Coach Inc forecast full-year revenue below Wall Street estimates as the handbag maker's efforts to pull out products, including those of recently acquired Kate Spade, from department stores weigh on sales, sending its shares tumbling 14 percent.


The company's shares, up nearly 37 percent this year, fell to $41.20 in morning trading on Tuesday after Coach also posted lower-than-expected sales for its latest quarter.

Coach's 50 cents per share profit beat estimates by 1 cent, largely powered by a lower tax rate in the fourth quarter.
Excluding the tax rate benefit, profit was an about 5 cent to 7 cent miss to Street expectations, RBC Capital Markets analyst Brian Tunick wrote in a note, adding tax rate appears to have saved earnings.

Coach and other luxury retailers, including Michael Kors Holdings Ltd, have been reducing markdowns and pulling products off department stores, where discounting has become the norm, to sell them at full price through their own stores to retain brand exclusivity.

Net sales at North American department stores declined about 20 percent in the quarter ended July 1, a year after Coach first started to dial back its involvement with department stores.

Coach, which acquired Kate Spade & Co last month, had said it would cut down the smaller rival's sales to department stores and curb online flash sales in line with the company's turnaround strategy.

"There will be some short-term pressure as Coach pulls Kate Spade back from wholesale and its exposure to unfavorable channels as well as reduces the number of flash sales," Neil Saunders, managing director of GlobalData Retail, said in an email.

Coach forecast revenue of $5.8 billion to $5.9 billion for its fiscal year ending June 2018, with Kate Spade contributing over $1.2 billion.

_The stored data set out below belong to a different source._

compound; symmetry; functional; absorption of a small sphere in water (400 to 700 nm) [μm²/μm³]
Zr2Ti4AlGa2Sb3; I-4m2; ML-r²SCAN; 13.2
LiAg7As8Se20; No. 12; ML-r2SCAN+rVV10; 9.7
La4Ti11Ga3Cu3Ni; No. 5; ML-r²SCAN; 15.4
intermetallic HfNiGa4; No. 44; ML-r²SCAN; 10.5
intermetallic Mo8MnAl2; No. 12; ML-r²SCAN; 9.1
LaZrN2; P4/nmm; ML-r²SCAN; 17.8
intermetallic Ni2Rh2Ir; No. 12; ML-r²SCAN; 7.76
intermetallic Fe5CoNi4; No. 83; ML-r²SCAN; 13.6
PdSZn6; No. 123; ML-r²SCAN; 17.1
Li4PdSn; P3m1; ML-r²SCAN; 30.5
La3Zr3Al8Ir2Pt3; No. 111; ML-r²SCAN; 16.5
intermetallic Mg2In4CuPt3; No. 166; ML-r²SCAN; 23.9
intermetallic CaYAg6; No. 38; ML-r²SCAN; 35.0
intermetallic Y3Rh3Zn2Sn; No. 38; ML-r²SCAN; 16.2
intermetallic Y4Ru9Al13; No. 187; ML-r²SCAN; 16.8
AlSnSe (aluminum tin selenide); No. 166; ML-r2SCAN+rVV10; 6.88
# A fitted model's guesses (not first-principles results)

[ML-HSE06 hybrid DFT] monoclinic Ba2 In2 P4 Sr1 in #12: optical birefringence = 0.177
[ML-r2SCAN + SOC] monoclinic Br5 K4 Rb1 in #12: k-linear spin-splitting coefficient of the valence band = 0.0000 eV Å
# A fitted model's guesses for materials that may not exist

* MgMn(SeO4)2 in R-3, at 300 K: ML-r2SCAN+U κL (isotopically pure) 3.1 W/mK
* Ti₂SiO₅ in C2/c, #15, at 300 K: ML-r2SCAN+U κL (isotopically pure) 8 W/mK
* Ag2LiTaTe4 in Pnna: ML-r2SCAN+rVV10 isotopically pure average lattice thermal conductivity at room temperature (r2SCAN, BTE) 0.8 W/mK
* Sr₃SiGe₂W₃O₁₈ in P-1, #2, at 300 K: ML-r²SCAN κL (isotopically pure) 1.8 W/mK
Values estimated by a neural network for real and hypothetical materials.

| formula | theory | remark | result |
|---|---|---|---|
| amorphous Ge–S (34 at.% Ge and 66 at.% S) | ML-r²SCAN+D3 | a learned potential made the glass | predicted gap without tail states 2.30 eV |
| amorphous Al35As36Ta15Y14 oxide | ML-hybrid DFT (HSE06) | a learned potential made the glass | predicted gap with tail states 4.98 eV |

Properties predicted by machine learning for materials that may not exist (not first-principles results):

compound  symmetry  theory  plasma frequency [eV]
Tb5Ga6Sb5N4  No. 63  ML-r2SCAN  1.90
Mo2AlSi3  No. 1  ML-r2SCAN  2.40
FLaSc  No. 74  ML-r2SCAN  2.62
Ti3Rh2Au  No. 123  ML-r2SCAN  4.16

## non-crystalline SiO2-Al2O3-B2O3 (molar ratio 77.3:12.3:10.4)
ML-DFT-r2SCAN results
remark: a learned potential made the glass
ε_s: 4.20

## amorphous Nb39Hf36Fe25 oxynitride with 64% N
ML-r2SCAN with HSE06's shift results
remark: a learned potential made the glass; this method failed a lab check
predicted E_g (Tauc): 2.81 eV

## monoclinic NaFeAl4O8 (P2/m, monoclinic)
ML-r2SCAN+U results
heat of formation: -2.94 eV/atom

## LaAl0.25Lu0.75O3/SrHf0.25Sn0.75O3 on KSbO3(001)
an ML model of a dielectric-dependent hybrid + spin-orbit coupling results
remark: this method failed a lab check
conduction band discontinuity ΔE_c (positive if higher in SrHf0.25Sn0.75O3): -1.89 eV

## KPd6Te2 (P4/mmm), (001) surface
ML-RPBE results
OH adsorption energy (RPBE): 0.17 eV

## cubic ZrNi2Zn20 (Fd-3m, cubic)
ML-DFT-r2SCAN results
shear modulus: 59 GPa

## MgScSi3Ge3 (P4/mmm)
ML-DFT-r2SCAN results
shear modulus: 37.0 GPa

## non-crystalline Y2O3-TiO2-La2O3-SiO2 (molar ratio 39.1:34.6:11.3:15)
ML-r2SCAN with HSE06's shift results
remark: a learned potential made the glass; this method failed a lab check
predicted E_g (Tauc): 4.63 eV

## TaN(10-10) (P-6m2)/Ca3BN3(110)
ML-r2SCAN+rVV10 with HSE06 band edges results
remark: this method failed a lab check
barrier height Φ_Bn: 0.65 eV

## orthorhombic Ba2SiSe4 (Pnma, orthorhombic)
ML-HSE06 with spin-orbit coupling where it matters, averaged at 300 K, over all directions results
HSE06 mean hole effective mass m_h*: 0.82 mₑ

## ScZrLiTe (R3m)
ML-r2SCAN+rVV10 results
shear modulus: 32.8 GPa

## orthorhombic Ag2SnAs (Pmmn, orthorhombic)
ML-DFT-r2SCAN results
compression modulus: 74 GPa

## monolayer Bi2Se3 on PdTe2
ML-r2SCAN+rVV10 with HSE06 band edges results
remark: this method failed a lab check
barrier height Φ_Bn: -0.56 eV

## interface of K0.5Na0.5Ta0.75Nb0.25O3 with K0.5Ag0.5Ta0.75Sb0.25O3 (substrate: LaAl0.5Ga0.5O3(001))
an ML model of a dielectric-dependent hybrid + spin-orbit coupling results
remark: this method failed a lab check
valence band discontinuity ΔE_v (positive if higher in K0.5Na0.5Ta0.75Nb0.25O3): -0.36 eV

## monolayer SnSe on Al(110)
ML-r2SCAN+rVV10 results
unrelaxed W_sep: 1.04 J/m2

## tetragonal Ag2CdGeS4 (I-42m, tetragonal), (001) slab
ML-r2SCAN+rVV10 results
γ_surf: 0.46 J/m2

The company said it expected earnings of $2.35-$2.40 per share.

Analysts on average were expecting a profit of $2.49 per share and revenue of $6.04 billion, according to Thomson Reuters I/B/E/S. Some analysts termed the forecasts conservative.

"Coach management may be providing somewhat conservative guidance on the underlying Coach business," Consumer Edge Research analyst David Schick wrote in a note.

By contrast, Kors lifted its revenue forecast for its year ending March 2018 after the company beat estimates, helped by fewer markdowns and higher sales of premium handbags.

Coach said its net income nearly doubled to $151.7 million, or 53 cents per share, in the quarter. Net sales fell 1.8 percent to $1.13 billion, missing the average analyst estimate of $1.15 billion.